Larry Pfeffer’s memories from Budapest
I was ten yeas old in Budapest when Stalin collapsed and died. I only recall the pervasive sense of mourning in the city. Black flags and black drapes were hanging from the buildings. The newspapers’ front page had a picture of Stalin within a thick black frame. As far as I recall on the eve of Purim 1953 I acted in a purimshpiel in the Orthodox community complex auditorium. Sundays and afternoons I attended cheder in that complex since age six. Probably this was one iof the few operating cheders left in the Communist empire. Periodically I saw the principal, Shlomo Grossberg – in fact, like others students, attended his wedding in the Orthodox complex courtyard where the chupah was. Suddenly there were rumors in the “Kazincy” central Orthodox synagogue that Shlomo was arrested by the Hungarian secret police. Grown-ups didn’t discuss such matters with children. Perhaps they also didn’t know what really happened. I recall Shlomo returning to his position maybe eight to ten months later and his face showed that he went through very difficult times. I recently met him in Israel and learned that he was arrested on Purim 1953 for a “Zionist” show trial. I didn’t want to ask him how he was treated, because I didn’t want to bring back painful memories.

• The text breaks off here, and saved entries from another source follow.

Q: What does revTPSS give for tetragonal SiIn (I-4m2, no. 119)?
A: The near-Fermi-level density of states (DOS, window half-width ≈ 0.2 eV) is 0.469 states/eV per atom and the mean magnitude of the group velocity on the Fermi surface is 10.45 10⁵ m/s.

Task: estimate the PBE+D3(BJ) result for WMoTe4 (Pm) (-3% biaxial strain in the (001) plane, other dimensions held).
Answer: average distance from each atom to its closest neighbor 2.716 angstrom, shortest Mo nearest-neighbour distance 2.683 angstrom and distance from Mo to its farthest first-shell neighbor 2.794 angstrom

Task: estimate the PET-MAD-S 1.6 (machine-learned potential) result for pre-perovskite PbTiO3.
Answer: cell volume per atom 15 A^3/atom
In the lab, PbTiO3 (I4/m) shows a volume of 14.65 Å³/atom (293 K, diffraction).

Task: estimate the PBE result for an atomically thin sheet of HfSn2Te3S2Se (in-plane strain: +1%, biaxial).
Answer: average distance from each atom to its closest neighbor 2.690 angstrom, out-of-plane distance between the outermost atoms 3.522 angstrom, shortest Sn nearest-neighbour distance 2.601 angstrom and distance from Sn to its farthest first-shell neighbor 3.140 angstrom

Q: What does PBEsol give for beta-Si3N4 (P6_3/m, no. 176) (uniaxial [11-20] strain of +2.4%)?
A: The cell volume per atom is 11 A^3/atom.
In the lab, unstrained Si3N4 (P63/m) shows a volume of 10.39 Å³/atom (150 K, diffraction).

Task: estimate the PBE result for rhombohedral ordered Hg0.2Zn0.8S (R3m, no. 160).
Answer: conduction-band effective mass 0.14 mₑ

Task: estimate the PBE+D3(BJ) result for MgCdAlGa3O8 (R3m).
Answer: computed VBM–CBM gap 2.6 eV

Task: estimate the PBE result for karrooite (MgTi2O5) (Cmcm, no. 63) (-2% biaxial strain parallel to (100)).
Answer: computed VBM–CBM gap 2.7 eV
Experiment gives unstrained MgTi2O5 (Cmcm) a band gap of 3.6 eV (298 K).

Q: What does HSE06@PBE give for orthorhombic Sr2Pb2O3S (Fmm2, no. 42) (+1.6% biaxial strain parallel to (001))?
A: The computed minimum direct energy gap is 1.089 eV.

Task: estimate the SevenNet-0 (machine-learned potential) result for tetragonal perovskite SrRuO3 (I4/mcm, no. 140) (uniaxial [100] strain of +1.2%).
Answer: strain energy 0.656 meV atom⁻¹ and axial stress under uniaxial loading (tensile positive) 1.402 GPa

Q: What does LDA give for tetragonal TeMoSe6 (P4/mmm, no. 123)?
A: The computed VBM–CBM gap is 0.0 eV.

Task: estimate the rev-vdW-DF2 result for trigonal W2Sn3S5Se5 (P3m1, no. 156).
Answer: heat of formation -0.4 eV per atom

Task: estimate the PBE result for Ni4Hg3Sn3 (P2/m) (+1.5% biaxial strain in the (001) plane, other dimensions held).
Answer: average distance from each atom to its closest neighbor 2.684 angstrom, shortest Ni nearest-neighbour distance 2.671 angstrom and distance from Ni to its farthest first-shell neighbor 3.025 angstrom

Q: What does SevenNet-l3i5 (machine-learned potential) give for rhombohedral ScY2Al2N5 (R3m, no. 160)?
A: The cell volume per atom is 14 A^3/atom.

Q: What does SCAN give for monoclinic In2GeSiO7 (Cm, no. 8) (remark: doubtful: it includes the strain energy of another functional's geometry)?
A: The heat of formation is -2.2 eV per atom.

Q: What does GFN1-xTB (tight binding) give for orthorhombic Ga2AlAs3 (Imm2, no. 44) (-0.8% biaxial strain parallel to (001))?
A: The min. optical phonon freq. at Γ (imag. as negative) is 59.09 1/cm.

Q: What does r²SCAN give for A15 Mo3Si?
A: The heat of formation is -0.3 eV per atom.
Experiment gives it a formation enthalpy of -118.4 kJ/mol (298 K, thermochemical tables).

Task: estimate the PBEsol result for B4NPSb2 (R3m).
Answer: near-Fermi-level density of states (DOS, window half-width ≈ 0.2 eV) 0.128 states/eV per atom

Task: estimate the PW91 result for an atomically thin sheet of Sn3GeSSe7.
Answer: computed minimum direct energy gap 0.592 eV

Task: estimate the PBEsol result for tetragonal Cu2AlSe2 (I4/mmm, no. 139).
Answer: computed VBM–CBM gap 0.0 eV

Q: What does r2SCAN+D3(BJ) give for 1T-HfSe2 (under an applied pressure of 1 GPa)?
A: The cell volume per atom is 24 A^3/atom.

Task: estimate the HSE06 result for hexagonal ordered AlTe0.5Se0.5 (P-6m2, no. 187) (+1.5% [11-20]/[0001] shear strain).
Answer: computed VBM–CBM gap 1.4 eV

Q: What does SevenNet-l3i5 (machine-learned potential) give for rhombohedral LiScO2 (R-3m, no. 166)?
A: The isotropic shear modulus μ (Hill approximation) is 56.95 GPa, the modulus of elasticity (Hill average) is 146.7 GPa, the largest normal-mode wavenumber at the simulation cell's Brillouin-zone center is 550.6 1/cm, the Voigt-Reuss-Hill Poisson ratio ν_VRH is 0.288, the longitudinal acoustic velocity (polycrystalline average) is 7.569 km s⁻¹ and the isotropic aggregate V_S is 4.130 km s⁻¹.

Q: What does r²SCAN give for ScVTe4 (P-6m2)?
A: The magnetic moment per atom is 0.2 Bohr magnetons per atom.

Even as a child I often heard typical Communist propaganda about “Titoist traitors”, the “imperialists and their lackeys”, and “capitalist warmongers” – especially during the Korean war. In Hungary I was not aware of the scale of the Stalin’s terror against Jews and that it was not limited to the USSR: anti-Jewish and anti-Zionist trials were organized also in the Kremlin’s colonies. Only long after I escaped from Hungary in late 1956 did I became aware of the following events.
On November 20, 1952 Rudolf Slánský, the second most powerful in Czechoslovakia, and thirteen other leading Czechoslovak communists were arrested and tortured. Two received life sentence and the rest, including Slánský, were shot. Slánský and ten more of the arrested were Jews. The trumped up accusation was being “Titoists” and “spying” for the “Western capitalists and imperialists” – typical of Moscow directed show trials of that time.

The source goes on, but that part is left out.